## Provided text
DataSunrise Achieves AWS DevOps Competency Status in AWS DevSecOps and Monitoring, Logging, Performance

Apache Hive RBAC Configuration with SQL

Introduction

This guide addresses common Apache Hive Role-Based Access Control (RBAC) configuration with SQL issues, specifically focusing on the challenges encountered when setting up admin roles and permissions with SQL queries. We'll walk through a real-world example of troubleshooting and resolving these issues in a Docker-based Hive environment.

Understanding the Problem

Common Error Messages

When attempting to configure RBAC in Hive with queries like:

SHOW ROLES;
SET ROLE admin;
CREATE ROLE test_role;
GRANT ROLE test_role TO USER tester;

For example, for role creation query you might encounter various error messages depending on your connection method:

JDBC Connection (e.g., DBeaver)

SQL Error [1] [08S01]: org.apache.hive.service.cli.HiveSQLException: Error while processing statement: 
FAILED: Execution Error, return code 1 from org.apache.hadoop.hive.ql.exec.DDLTask. 
Current user : root is not allowed to add roles. User has to belong to ADMIN role and have it as current role, for this action.

Hive CLI (e.g. beeline or hive -e)

FAILED: Execution Error, return code 1 from org.apache.hadoop.hive.ql.exec.DDLTask. 
Failed to retrieve roles for null: Required field 'principal_name' is unset! 
Struct:GetRoleGrantsForPrincipalRequest(principal_name:null, principal_type:USER)

## Your tasks
(1) According to the guide on Apache Hive RBAC configuration, in what kind of environment does its real-world troubleshooting example take place?
(2) List the four SQL statements that the guide on Apache Hive RBAC configuration gives after the words "When attempting to configure RBAC in Hive with queries like:".

## Data section
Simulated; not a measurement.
{"formula": "Lu3Al5O12", "space_group": "Ia-3d", "property": "thermal expansion", "method": {"name": "the quasi-harmonic approximation to first order (Grüneisen's relation), by finite displacements in r²SCAN", "program": "The DFT code for the forces and stresses, with our own scripts for the phonons and their sums", "known_error": "In our test of r²SCAN on 31 insulators without moments, mostly simple and all bonded in three dimensions, the mean coefficient near 300 K was typically 9% from the measured one, and nine in ten were within 20%."}, "notes": ["The phonons are frozen waves at one special wavevector, in a supercell of 160 atoms, with the crystal pulled and pushed by up to 0.8%.", "The modes and the stiffness are kept as at 0 K, so above 300 K a real crystal's coefficient usually rises further than these do.", "The full quasi-harmonic approximation, which lets the crystal soften as it swells and here, as a simplification, takes each frequency as a straight line in the strain, tends to overshoot in insulators.", "In our test, a finer set of wavevectors typically moved the Grüneisen parameter of a group of modes by under 0.1, but by up to 0.4, and its mean frequency by up to 6%.", "The listed modes are at the volume of 0 K, and their Grüneisen parameters are for pressure from all sides. A single mode's is less sure than a group's, above all at a low frequency.", "Left out are defects, melting and other changes of phase, and any anharmonicity beyond the modes' shift with strain.", "A mean coefficient is over the directions, and at one temperature unless a range is named. The bulk moduli are Reuss's bound. Those at 0 and 300 K are the static lattice's at those temperatures' volumes, so they have only the softening that comes from swelling. The modes are grouped by frequency, and their Grüneisen parameters are weighted by heat capacity. Those, the thermal pressures and any compliances are at the volume of 0 K with zero-point motion, and the mean coefficient is the thermal pressure over three times the modulus there.", "The remaining notes are on the crystal's structure and ground state.", "The gap in r²SCAN is typically 20 to 30% too narrow, by our tests."], "values": {"mean_linear_expansion_at_300_K_1e-6_per_K": 6.7, "mean_linear_expansion_by_temperature_1e-6_per_K": {"100 K": 2.6, "200 K": 5.2, "300 K": 6.7, "400 K": 7.5, "500 K": 8.0, "700 K": 8.5, "1000 K": 8.8, "1300 K": 8.9}, "mean_linear_expansion_from_300_to_1000_K_1e-6_per_K": 8.2, "fully_quasi_harmonic_expansion_at_300_K_1e-6_per_K": 6.9, "mean_gruneisen_parameter_at_300_K": 1.38, "mean_frequency_by_third_of_the_modes_cm-1": {"lowest": 195, "middle": 406, "highest": 682}, "gruneisen_parameter_by_third_of_the_modes": {"lowest": 1.7, "middle": 1.2, "highest": 1.1}, "part_of_mean_expansion_by_third_of_the_modes_1e-6_per_K": {"lowest": 3.6, "middle": 2.0, "highest": 1.1}, "thermal_pressure_at_300_K_MPa_per_K": 3.8, "zero_point_swelling_percent_of_volume": 0.76, "volume_at_300_K_Å3_per_atom": 10.64, "density_at_300_K_g_per_cm3": 6.65, "static_bulk_modulus_GPa": 194, "bulk_modulus_at_0_K_GPa": 189, "bulk_modulus_at_300_K_GPa": 187, "heat_capacity_at_constant_pressure_at_300_K_J_per_K_mol_atoms": 17.6, "specific_heat_at_300_K_J_per_g_K": 0.414, "calculated_wavevectors": [{"at": "H", "modes_as_cm-1_and_gruneisen_parameter": [[85, 2.4], [85, 2.4], [86, 2.5], [86, 2.5], [86, 2.5], [86, 2.5], [88, 1.6], [88, 1.6], [88, 1.6], [88, 1.6], [88, 1.6], [88, 1.6], [107, 2.5], [107, 2.5], [107, 2.5], [107, 2.5], [107, 2.5], [107, 2.5], [107, 2.6], [107, 2.6], [107, 2.6], [107, 2.6], [134, 1.5], [134, 1.5], [134, 1.5], [134, 1.5], [134, 1.5], [134, 1.5], [154, 2.5], [154, 2.5], [160, 1.2], [160, 1.2], [160, 1.2], [160, 1.2], [160, 1.2], [160, 1.2], [174, 1.72], [174, 1.72], [174, 1.72], [174, 1.72], [213, 1.34], [213, 1.34], [213, 1.34], [213, 1.34], [213, 1.34], [213, 1.34], [220, 1.67], [220, 1.67], [264, 1.22], [264, 1.22], [264, 1.22], [264, 1.22], [264, 1.22], [264, 1.22], [264, 1.08], [264, 1.08], [264, 1.08], [264, 1.08], [266, 1.96], [266, 1.96], [275, 1.62], [275, 1.62], [275, 1.62], [275, 1.62], [275, 1.62], [275, 1.62], [287, 1.24], [287, 1.24], [287, 1.24], [287, 1.24], [287, 1.24], [287, 1.24], [301, 1.74], [301, 1.74], [301, 1.74], [301, 1.74], [301, 1.74], [301, 1.74], [322, 0.81], [322, 0.81], [323, 1.55], [323, 1.55], [323, 1.55], [323, 1.55], [323, 1.55], [323, 1.55], [328, 1.41], [328, 1.41], [328, 1.41], [328, 1.41], [349, 1.2], [349, 1.2], [349, 1.2], [349, 1.2], [349, 1.2], [349, 1.2], [361, 1.26], [361, 1.26], [361, 1.26], [361, 1.26], [361, 1.26], [361, 1.26], [369, 0.43], [369, 0.43], [384, 0.95], [384, 0.95], [384, 0.95], [384, 0.95], [396, 1.1], [396, 1.1], [396, 1.1], [396, 1.1], [396, 1.1], [396, 1.1], [402, 0.96], [402, 0.96], [402, 0.96], [402, 0.96], [402, 0.96], [402, 0.96], [415, 0.84], [415, 0.84], [415, 0.84], [415, 0.84], [418, 1.12], [418, 1.12], [418, 1.12], [418, 1.12], [418, 1.12], [418, 1.12], [426, 1.01], [426, 1.01], [437, 1.36], [437, 1.36], [437, 1.36], [437, 1.36], [437, 1.36], [437, 1.36], [442, 1.26], [442, 1.26], [442, 1.26], [442, 1.26], [442, 1.26], [442, 1.26], [466, 1.55], [466, 1.55], [466, 1.6], [466, 1.6], [466, 1.6], [466, 1.6], [473, 0.99], [473, 0.99], [473, 0.99], [473, 0.99], [473, 0.99], [473, 0.99], [498, 1.07], [498, 1.07], [498, 1.07], [498, 1.07], [498, 1.07], [498, 1.07], [538, 0.86], [538, 0.86], [538, 0.86], [538, 0.86], [538, 0.86], [538, 0.86], [549, 0.82], [549, 0.82], [549, 0.82], [549, 0.82], [550, 0.75], [550, 0.75], [550, 0.75], [550, 0.75], [550, 0.75], [550, 0.75], [568, 1.1], [568, 1.1], [568, 1.1], [568, 1.1], [568, 1.1], [568, 1.1], [569, 1.06], [569, 1.06], [608, 0.87], [608, 0.87], [608, 0.87], [608, 0.87], [608, 0.87], [608, 0.87], [694, 1.49], [694, 1.49], [694, 1.49], [694, 1.49], [712, 1.39], [712, 1.39], [712, 1.39], [712, 1.39], [717, 1.29], [717, 1.29], [717, 1.29], [717, 1.29], [717, 1.29], [717, 1.29], [731, 1.39], [731, 1.39], [731, 1.39], [731, 1.39], [731, 1.39], [731, 1.39], [752, 1.18], [752, 1.18], [752, 1.18], [752, 1.18], [752, 1.18], [752, 1.18], [765, 1.09], [765, 1.09], [765, 1.09], [765, 1.09], [765, 1.09], [765, 1.09], [781, 1.25], [781, 1.25], [811, 1.18], [811, 1.18], [811, 1.18], [811, 1.18], [811, 1.18], [811, 1.18], [825, 1.13], [825, 1.13], [859, 1.08], [859, 1.08], [859, 1.08], [859, 1.08], [859, 1.08], [859, 1.08]]}]}, "measured": ["The measured heat capacity is 17.5 J/(K·mol of atoms) (quoted by Swanson, thesis, 2021).", "Measured: bulk modulus 189 GPa (single crystal, from single-crystal elastic constants).", "Measured: density 6.7 g/cm³ (garnet).", "Measured: density 6.67 g/cm³ (garnet).", "Measured: heat capacity 350 J/(mol K) (single crystal, 295 K).", "Measured: heat capacity 350 J/(mol K) (garnet).", "Measured: linear thermal expansion coefficient 9.3 10⁻⁶/K (garnet, single crystal).", "Measured: linear thermal expansion coefficient 8.8 10⁻⁶/K (ceramic)."], "structure": {"cell": {"a": 11.898}, "sites": [["Lu", "24c", 0.125, 0, 0.25], ["Al", "16a", 0, 0, 0], ["Al", "24d", 0.375, 0, 0.25], ["O", "96h", 0.0298, 0.0522, 0.6495]], "relaxed_in": "r²SCAN", "starting_structure": "a calculated one from the Materials Project"}, "ground_state": {"method": "r²SCAN", "program": "dft", "energy_above_hull_meV_per_atom": 0, "magnetic_order": "none"}, "notes_on_the_results": {"notes": ["The wavevectors were chosen by the learned potentials PET-MAD and PET-OMat, which give 7.4 and 8.0 × 10⁻⁶/K for the mean coefficient, on structures that the potentials relaxed and DFT didn't. In our tests on smaller cells such a set typically missed a denser one's mean coefficient by 1%, and one time in ten by 4%.", "No mode at these wavevectors has a negative Grüneisen parameter.", "In DFT the crystal has no imaginary mode at the wavevectors that were calculated for these numbers, near the volume that zero-point motion gives it. It is stable throughout the zone in the learned potentials PET-MAD and PET-OMat, on structures that the potentials relaxed and DFT didn't.", "A separate calculation of its harmonic spectrum, by frozen waves, found no imaginary mode at its own wavevectors."]}, "run_times": {"this_property": ["The learned potential PET-MAD, relaxation, and quasi-harmonic phonons in supercells (80-atom unit cell): 2.5 min on 16 vCPUs (AMD EPYC).", "The learned potential PET-OMat, relaxation, and quasi-harmonic phonons in supercells (80-atom unit cell): 3.3 min on 16 vCPUs (Intel Xeon).", "r²SCAN single point, 24 runs: from 13 s (80 atoms, 3×3×3 k-mesh) to 1.7 min (160 atoms, 8 k-points) on 16 vCPUs (AMD EPYC), summing to 21 min.", "Together these used 7.2 vCPU-hours."]}}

## Responses in order
(1) A Docker-based Hive environment.

(2)
SHOW ROLES;
SET ROLE admin;
CREATE ROLE test_role;
GRANT ROLE test_role TO USER tester;